__Task brief__. According to the sermon excerpt on hope and inheritance, where did the Lord publicly forgive Peter?

━━━━━ Text provided

The hope we have is not something belonging only to the future. Now we have a hope that is alive and is working for us. We have hope like Peter, who was the shaken, frightened, tearful spectacle running from the palace of the high priest, who woke to the news on Easter day that his Lord was alive. The Lord at the seashore publicly forgave Peter and made a new man of him. So it was Peter who also rose from sin and shame to live life anew. We share that experience with Peter each day as we confess our sins and pray that God forgive us. Each day we are born anew as we know we are forgiven. That is a living, lively hope we have. We can have life restored and renewed each day by the God against whom we have sinned. God gives us the hope and the courage to live and manage our lives in spite of the fact that we know all too well how our weaknesses and our frailty can be a drag on our daily lives. Good intentions are not enough. We need to know God can and still does use us.
An Imperishable Inheritance
Not only has God given us a living hope as daily assurance for us of God's grace, but our future is also assured. Peter can say the resurrection of Jesus Christ confers on us "an inheritance that is imperishable, undefiled, and unfading." It is significant how the Apostle felt compelled to describe the inheritance we receive through Christ is "imperishable, undefiled, and unfading." In our language today, we might say, "uncontested." One might feel uncomfortable about the business of having to write a will to designate the distribution of one's estate. However, every lawyer could tell you that the best of families have been torn apart by squabbles over contested inheritances. Then, too, the performance of heirs who inherit great fortunes generally is not exemplary. Many inheritances have been squandered like the fortunes which slip so often from the hands of those who win the lotteries. Or lives may have been ruined by the inheritances some heirs have received.

━━━━━━━━━━
━━━━━ Data extract

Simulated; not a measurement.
{"formula": "LiBa2Fe2N3", "space_group": "C2/c", "property": "band gap and magnetic moments under pressure", "method": {"name": "r²SCAN, from cells of slightly less and more volume with the shape and atoms relaxed, at 0 K", "program": "dft", "known_error": "In our tests of r²SCAN on nine mostly stiff crystals without moments, the gap's dE/d ln V was on average 1.0 eV from the measured one and its dE/dP 7 meV per GPa, though a soft crystal's error per GPa can be many times that, and those tests say nothing of a magnet's slopes."}, "notes": ["The remaining notes are on the crystal's structure and ground state.", "r²SCAN can choose the wrong magnetic order, or give one to a crystal that really has none."], "caution": "Some of these results are doubtful; see the notes after them.", "structure": {"cell": {"a": 6.877, "b": 11.785, "c": 6.779, "beta": 92.52}, "sites": [["Li", "4e", 0, 0.187, 0.25], ["Ba", "8f", 0.2461, 0.0689, 0.9018], ["Fe", "8f", 0.1347, 0.294, 0.6069], ["N", "4e", 0, 0.5991, 0.25], ["N", "8f", 0.1368, 0.1449, 0.5017]], "relaxed_in": "r²SCAN", "starting_structure": "a calculated one from the Materials Project"}, "values": {"gap_slope_with_pressure_meV_per_GPa": -11.9, "gap_slope_with_log_volume_eV": 0.81, "least_direct_gap_slope_with_log_volume_eV": 0.79, "log_moment_slope_with_log_volume": 0.66, "hydrostatic_bulk_modulus_GPa": 68.1}, "ground_state": {"method": "r²SCAN", "program": "dft", "energy_above_hull_meV_per_atom": 0, "band_gap_eV": 0.71, "magnetic_order": "antiferromagnetic"}, "notes_on_the_results": {"notes": ["With 2% less and more volume (steps of 0.02 in ln V), and the shape and atoms relaxed, in the same magnetic order, the pressure changes by +1.42 and −1.30 GPa, which is a bulk modulus of 68.1 GPa. Each 1% of volume changes a by 0.36%, b by 0.22% and c by 0.42%, and the angles too.", "The r²SCAN gap changes by −16 meV when squeezed and by +17 meV when stretched, so dE/d ln V is 0.81 eV and dE/dP is −11.9 meV per GPa.", "The least direct gap changes by −16 meV when squeezed and by +15 meV when stretched, so its dE/d ln V is 0.79 eV and its dE/dP is −11.6 meV per GPa.", "The integral of the spin density's size, which is 0.78 μB per atom, changes by −1.34% when squeezed and by +1.29% when stretched, so d ln m/d ln V is 0.66.", "A slope of under 1 eV in the volume is within the method's error, so even its sign is unsure.", "The remaining notes are on the crystal's structure and ground state.", "Without a U, the gap in r²SCAN of a compound with moments on an open d shell can be several times too narrow."]}, "run_times": {"this_property": ["r²SCAN relaxation in a fixed cell, 7 runs (16 atoms, 144 k-points, spin-polarised): from 32 s (1 step) to 68 s (4 steps) on 16 vCPUs (AMD EPYC), summing to 6.4 min.", "r²SCAN single point with band energies, 3 runs (16 atoms, 144 k-points, bands at 51 k-points, spin-polarised): 29 to 39 s each on 16 vCPUs (AMD EPYC), summing to 1.7 min.", "Together these used 2.2 vCPU-hours."]}}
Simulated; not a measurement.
{"formula": "BAs", "space_group": "F-43m", "property": "the optical frequencies, with the atoms that move in each", "method": {"name": "lattice dynamics at Γ, starting from the crystal as relaxed in PBE", "program": "our DFT code", "run_in": "PBE", "as_run": ["Our DFT code calculated the vibrations at Γ by perturbation theory in PBE, for the relaxed crystal."], "in_general": "The harmonic frequencies at the zone centre of the primitive cell are calculated in the ground state's own method and magnetic order, for a metal or an insulator. They leave out the longitudinal shift, anharmonicity and the rest of the zone, so they can't show that a crystal is stable. Against 15 or more crystals' measurements, r²SCAN's and HSE06's highest frequency was typically 2 or 3% off, more if soft. Our DFT code gives the force constants, or VASP the forces on displaced atoms, from which our own scripts take them. The scripts impose the crystal's symmetry and the acoustic sum rule, and find the modes."}, "notes": ["Our DFT code calculated the vibrations at Γ by perturbation theory in PBE, for the relaxed crystal."], "values": {"lowest_optical_vibration_at_Γ_in_cm⁻¹": 678, "highest_vibration_at_Γ_without_the_longitudinal_shift_in_cm⁻¹": 678}, "structure": {"cell": {"a": 4.809}, "sites": [["B", "4a", 0, 0, 0], ["As", "4c", 0.25, 0.25, 0.25]], "relaxed_in": "PBE", "starting_structure": "a measured one from the Crystallography Open Database"}, "notes_on_the_results": {"notes": ["Optical vibrations at Γ in cm⁻¹: 678 (×3). Its kinetic energy is 87% B and 13% As. In a polar crystal these are the transverse frequencies.", "Each element's frequency in cm⁻¹, if one of its atoms moved in every primitive cell, all in step, with the other atoms held, as a root mean square over sites and directions: B 634 and As 241. That leaves out the forces between an atom and its own copies, the nearest 3.4 Å away, so an atom that moved alone could be far faster. The root mean square of all the frequencies at Γ, with the three acoustic ones as zero, is 480 cm⁻¹."]}, "run_times": {"this_calculation": ["Our DFT code, PBE DFPT Γ-point phonons with their ground state (2 atoms, 7×7×7 k-mesh): 2 s on 4 vCPUs (Intel Xeon)."]}}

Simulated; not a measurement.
{"formula": "ScMgRh4Ga2", "space_group": "P4/mmm", "property": "plasma frequency and Fermi velocity", "method": {"name": "r²SCAN", "program": "The DFT code and BoltzTraP2 26.3.1", "known_error": "In our tests on 28 metals, its plasma frequencies missed the measured ones by 13% in the median and were mostly too high, most of all in the magnets Fe and FeSn, at 1.7 and 2.6 times the measured."}, "notes": ["BoltzTraP2 interpolated the bands from 168 irreducible k-points. The sums over the Fermi surface are at 300 K, without spin–orbit coupling. The plasma frequency is Drude's, unscreened. All electrons are taken to have one mean free path λ, which isn't calculated. Correlations that make electrons heavier are left out."], "structure": {"cell": {"a": 4.324, "c": 6.13}, "sites": [["Sc", "1a", 0, 0, 0], ["Mg", "1d", 0.5, 0.5, 0.5], ["Rh", "4i", 0, 0.5, 0.2543], ["Ga", "1b", 0, 0, 0.5], ["Ga", "1c", 0.5, 0.5, 0]], "relaxed_in": "r²SCAN", "starting_structure": "a calculated one from the Open Quantum Materials Database"}, "values": {"plasma_frequency_eV": 4.06, "rms_fermi_velocity_1e5_m_per_s": 6.4, "resistivity_times_mean_free_path_1e-16_ohm_m2": 20.5, "lowest_plasma_frequency_eV": 4.03, "highest_plasma_frequency_eV": 4.12, "resistivity_times_mean_free_path_along_best_axis_1e-16_ohm_m2": 19.8, "resistivity_times_mean_free_path_along_worst_axis_1e-16_ohm_m2": 20.9}, "ground_state": {"method": "r²SCAN", "program": "dft", "energy_above_hull_meV_per_atom": 0, "magnetic_order": "none"}, "notes_on_the_results": {"notes": ["The plasma frequency is 4.03 eV in the ab plane and 4.12 along c, with a root mean square of 4.06. On their own k-mesh, these sums have 0.22 states per eV and atom at the Fermi level.", "The resistivity times λ is 20.9 × 10⁻¹⁶ Ω m² in the ab plane and 19.8 along c, with a harmonic mean of 20.5."]}, "run_times": {"this_property": ["r²SCAN single point with band energies, 2 runs (8 atoms, 392 k-points): 12 s (bands at 75 k-points) and 14 s (bands at 168 k-points) on 4 vCPUs (AMD EPYC).", "r²SCAN single point with band energies (8 atoms, 392 k-points, bands at 320 k-points): 11 s on 16 vCPUs (AMD EPYC).", "BoltzTraP2, band interpolation and Boltzmann transport, 2 runs (8 atoms, 7 bands): 10 s (168 irreducible k-points) and 12 s (75 irreducible k-points) on 4 vCPUs (AMD EPYC).", "Together these used 6.1 vCPU-minutes."]}}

━━━━━━━━━━

__Answer to this task__. At the seashore.